• EXERCISE AIM
What is needed here is an exact copy of all the data.

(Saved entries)
__________________________________________________
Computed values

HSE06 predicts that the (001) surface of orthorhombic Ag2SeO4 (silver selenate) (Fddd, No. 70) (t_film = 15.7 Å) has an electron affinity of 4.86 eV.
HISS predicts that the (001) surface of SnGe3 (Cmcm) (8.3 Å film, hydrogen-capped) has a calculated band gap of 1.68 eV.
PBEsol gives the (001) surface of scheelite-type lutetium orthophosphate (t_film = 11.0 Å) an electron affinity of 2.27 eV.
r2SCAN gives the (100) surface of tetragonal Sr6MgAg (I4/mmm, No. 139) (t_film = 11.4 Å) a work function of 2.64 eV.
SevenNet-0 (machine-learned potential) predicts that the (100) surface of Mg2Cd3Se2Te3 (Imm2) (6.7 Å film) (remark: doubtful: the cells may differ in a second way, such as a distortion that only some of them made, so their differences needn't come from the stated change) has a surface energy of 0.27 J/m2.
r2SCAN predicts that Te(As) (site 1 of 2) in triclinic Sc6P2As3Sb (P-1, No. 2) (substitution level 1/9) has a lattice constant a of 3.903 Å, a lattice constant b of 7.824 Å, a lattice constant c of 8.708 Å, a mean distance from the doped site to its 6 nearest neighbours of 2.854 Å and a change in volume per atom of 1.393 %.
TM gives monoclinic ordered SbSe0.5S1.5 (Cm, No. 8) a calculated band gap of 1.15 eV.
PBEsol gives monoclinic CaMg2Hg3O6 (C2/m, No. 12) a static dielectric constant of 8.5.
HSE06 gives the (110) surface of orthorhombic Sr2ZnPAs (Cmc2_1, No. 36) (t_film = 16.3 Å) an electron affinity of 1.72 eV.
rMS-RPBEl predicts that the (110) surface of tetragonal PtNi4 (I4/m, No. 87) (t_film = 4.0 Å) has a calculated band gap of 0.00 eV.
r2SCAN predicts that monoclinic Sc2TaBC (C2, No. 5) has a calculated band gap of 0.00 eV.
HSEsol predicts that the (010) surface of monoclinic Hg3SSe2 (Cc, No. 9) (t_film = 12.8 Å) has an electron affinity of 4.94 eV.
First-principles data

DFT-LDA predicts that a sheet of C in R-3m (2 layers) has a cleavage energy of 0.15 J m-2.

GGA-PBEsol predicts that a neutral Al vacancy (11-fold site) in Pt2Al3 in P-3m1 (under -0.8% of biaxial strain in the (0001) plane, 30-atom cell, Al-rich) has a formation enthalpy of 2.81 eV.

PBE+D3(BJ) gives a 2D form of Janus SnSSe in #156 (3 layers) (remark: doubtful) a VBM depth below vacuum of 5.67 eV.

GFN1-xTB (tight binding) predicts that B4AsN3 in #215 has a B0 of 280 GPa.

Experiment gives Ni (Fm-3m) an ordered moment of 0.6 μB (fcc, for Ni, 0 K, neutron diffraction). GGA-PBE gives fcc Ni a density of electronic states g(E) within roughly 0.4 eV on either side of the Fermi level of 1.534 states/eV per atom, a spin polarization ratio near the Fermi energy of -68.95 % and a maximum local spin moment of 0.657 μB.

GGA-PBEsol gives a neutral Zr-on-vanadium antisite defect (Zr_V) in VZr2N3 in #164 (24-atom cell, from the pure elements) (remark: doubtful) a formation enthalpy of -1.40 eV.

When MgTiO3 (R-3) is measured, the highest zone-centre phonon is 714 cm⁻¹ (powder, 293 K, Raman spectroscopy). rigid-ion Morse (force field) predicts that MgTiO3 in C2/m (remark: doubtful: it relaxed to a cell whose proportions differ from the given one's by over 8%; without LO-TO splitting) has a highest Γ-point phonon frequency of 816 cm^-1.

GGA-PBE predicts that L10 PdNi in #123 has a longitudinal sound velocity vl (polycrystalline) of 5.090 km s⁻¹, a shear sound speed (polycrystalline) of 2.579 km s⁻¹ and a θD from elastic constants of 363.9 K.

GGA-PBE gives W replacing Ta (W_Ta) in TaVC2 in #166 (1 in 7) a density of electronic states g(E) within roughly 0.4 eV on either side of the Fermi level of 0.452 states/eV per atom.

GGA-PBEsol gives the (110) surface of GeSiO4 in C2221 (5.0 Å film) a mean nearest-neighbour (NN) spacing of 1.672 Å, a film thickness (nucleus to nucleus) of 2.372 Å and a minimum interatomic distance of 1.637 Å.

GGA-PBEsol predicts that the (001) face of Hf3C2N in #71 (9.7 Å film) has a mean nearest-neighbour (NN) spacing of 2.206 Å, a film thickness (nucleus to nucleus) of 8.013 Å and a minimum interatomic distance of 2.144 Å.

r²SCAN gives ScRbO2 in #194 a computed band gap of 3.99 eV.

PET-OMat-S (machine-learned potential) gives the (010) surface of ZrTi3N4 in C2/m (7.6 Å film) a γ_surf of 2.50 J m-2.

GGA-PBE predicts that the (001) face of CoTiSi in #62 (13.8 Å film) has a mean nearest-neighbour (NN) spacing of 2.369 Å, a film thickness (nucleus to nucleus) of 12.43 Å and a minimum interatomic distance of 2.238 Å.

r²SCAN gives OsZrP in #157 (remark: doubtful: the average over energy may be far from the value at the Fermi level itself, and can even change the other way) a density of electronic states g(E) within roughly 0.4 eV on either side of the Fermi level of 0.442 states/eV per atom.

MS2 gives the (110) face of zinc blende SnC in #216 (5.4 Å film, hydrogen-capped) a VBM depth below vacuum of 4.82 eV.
__________________________________________________
• RESPONSE AREA
Computed values

HSE06 predicts that the (001) surface of orthorhombic Ag2SeO4 (silver selenate) (Fddd, No. 70) (t_film = 15.7 Å) has an electron affinity of 4.86 eV.
HISS predicts that the (001) surface of SnGe3 (Cmcm) (8.3 Å film, hydrogen-capped) has a calculated band gap of 1.68 eV.
PBEsol gives the (001) surface of scheelite-type lutetium orthophosphate (t_film = 11.0 Å) an electron affinity of 2.27 eV.
r2SCAN gives the (100) surface of tetragonal Sr6MgAg (I4/mmm, No. 139) (t_film = 11.4 Å) a work function of 2.64 eV.
SevenNet-0 (machine-learned potential) predicts that the (100) surface of Mg2Cd3Se2Te3 (Imm2) (6.7 Å film) (remark: doubtful: the cells may differ in a second way, such as a distortion that only some of them made, so their differences needn't come from the stated change) has a surface energy of 0.27 J/m2.
r2SCAN predicts that Te(As) (site 1 of 2) in triclinic Sc6P2As3Sb (P-1, No. 2) (substitution level 1/9) has a lattice constant a of 3.903 Å, a lattice constant b of 7.824 Å, a lattice constant c of 8.708 Å, a mean distance from the doped site to its 6 nearest neighbours of 2.854 Å and a change in volume per atom of 1.393 %.
TM gives monoclinic ordered SbSe0.5S1.5 (Cm, No. 8) a calculated band gap of 1.15 eV.
PBEsol gives monoclinic CaMg2Hg3O6 (C2/m, No. 12) a static dielectric constant of 8.5.
HSE06 gives the (110) surface of orthorhombic Sr2ZnPAs (Cmc2_1, No. 36) (t_film = 16.3 Å) an electron affinity of 1.72 eV.
rMS-RPBEl predicts that the (110) surface of tetragonal PtNi4 (I4/m, No. 87) (t_film = 4.0 Å) has a calculated band gap of 0.00 eV.
r2SCAN predicts that monoclinic Sc2TaBC (C2, No. 5) has a calculated band gap of 0.00 eV.
HSEsol predicts that the (010) surface of monoclinic Hg3SSe2 (Cc, No. 9) (t_film = 12.8 Å) has an electron affinity of 4.94 eV.
First-principles data

DFT-LDA predicts that a sheet of C in R-3m (2 layers) has a cleavage energy of 0.15 J m-2.

GGA-PBEsol predicts that a neutral Al vacancy (11-fold site) in Pt2Al3 in P-3m1 (under -0.8% of biaxial strain in the (0001) plane, 30-atom cell, Al-rich) has a formation enthalpy of 2.81 eV.

PBE+D3(BJ) gives a 2D form of Janus SnSSe in #156 (3 layers) (remark: doubtful) a VBM depth below vacuum of 5.67 eV.

GFN1-xTB (tight binding) predicts that B4AsN3 in #215 has a B0 of 280 GPa.

Experiment gives Ni (Fm-3m) an ordered moment of 0.6 μB (fcc, for Ni, 0 K, neutron diffraction). GGA-PBE gives fcc Ni a density of electronic states g(E) within roughly 0.4 eV on either side of the Fermi level of 1.534 states/eV per atom, a spin polarization ratio near the Fermi energy of -68.95 % and a maximum local spin moment of 0.657 μB.

GGA-PBEsol gives a neutral Zr-on-vanadium antisite defect (Zr_V) in VZr2N3 in #164 (24-atom cell, from the pure elements) (remark: doubtful) a formation enthalpy of -1.40 eV.

When MgTiO3 (R-3) is measured, the highest zone-centre phonon is 714 cm⁻¹ (powder, 293 K, Raman spectroscopy). rigid-ion Morse (force field) predicts that MgTiO3 in C2/m (remark: doubtful: it relaxed to a cell whose proportions differ from the given one's by over 8%; without LO-TO splitting) has a highest Γ-point phonon frequency of 816 cm^-1.

GGA-PBE predicts that L10 PdNi in #123 has a longitudinal sound velocity vl (polycrystalline) of 5.090 km s⁻¹, a shear sound speed (polycrystalline) of 2.579 km s⁻¹ and a θD from elastic constants of 363.9 K.

GGA-PBE gives W replacing Ta (W_Ta) in TaVC2 in #166 (1 in 7) a density of electronic states g(E) within roughly 0.4 eV on either side of the Fermi level of 0.452 states/eV per atom.

GGA-PBEsol gives the (110) surface of GeSiO4 in C2221 (5.0 Å film) a mean nearest-neighbour (NN) spacing of 1.672 Å, a film thickness (nucleus to nucleus) of 2.372 Å and a minimum interatomic distance of 1.637 Å.

GGA-PBEsol predicts that the (001) face of Hf3C2N in #71 (9.7 Å film) has a mean nearest-neighbour (NN) spacing of 2.206 Å, a film thickness (nucleus to nucleus) of 8.013 Å and a minimum interatomic distance of 2.144 Å.

r²SCAN gives ScRbO2 in #194 a computed band gap of 3.99 eV.

PET-OMat-S (machine-learned potential) gives the (010) surface of ZrTi3N4 in C2/m (7.6 Å film) a γ_surf of 2.50 J m-2.

GGA-PBE predicts that the (001) face of CoTiSi in #62 (13.8 Å film) has a mean nearest-neighbour (NN) spacing of 2.369 Å, a film thickness (nucleus to nucleus) of 12.43 Å and a minimum interatomic distance of 2.238 Å.

r²SCAN gives OsZrP in #157 (remark: doubtful: the average over energy may be far from the value at the Fermi level itself, and can even change the other way) a density of electronic states g(E) within roughly 0.4 eV on either side of the Fermi level of 0.442 states/eV per atom.

MS2 gives the (110) face of zinc blende SnC in #216 (5.4 Å film, hydrogen-capped) a VBM depth below vacuum of 4.82 eV.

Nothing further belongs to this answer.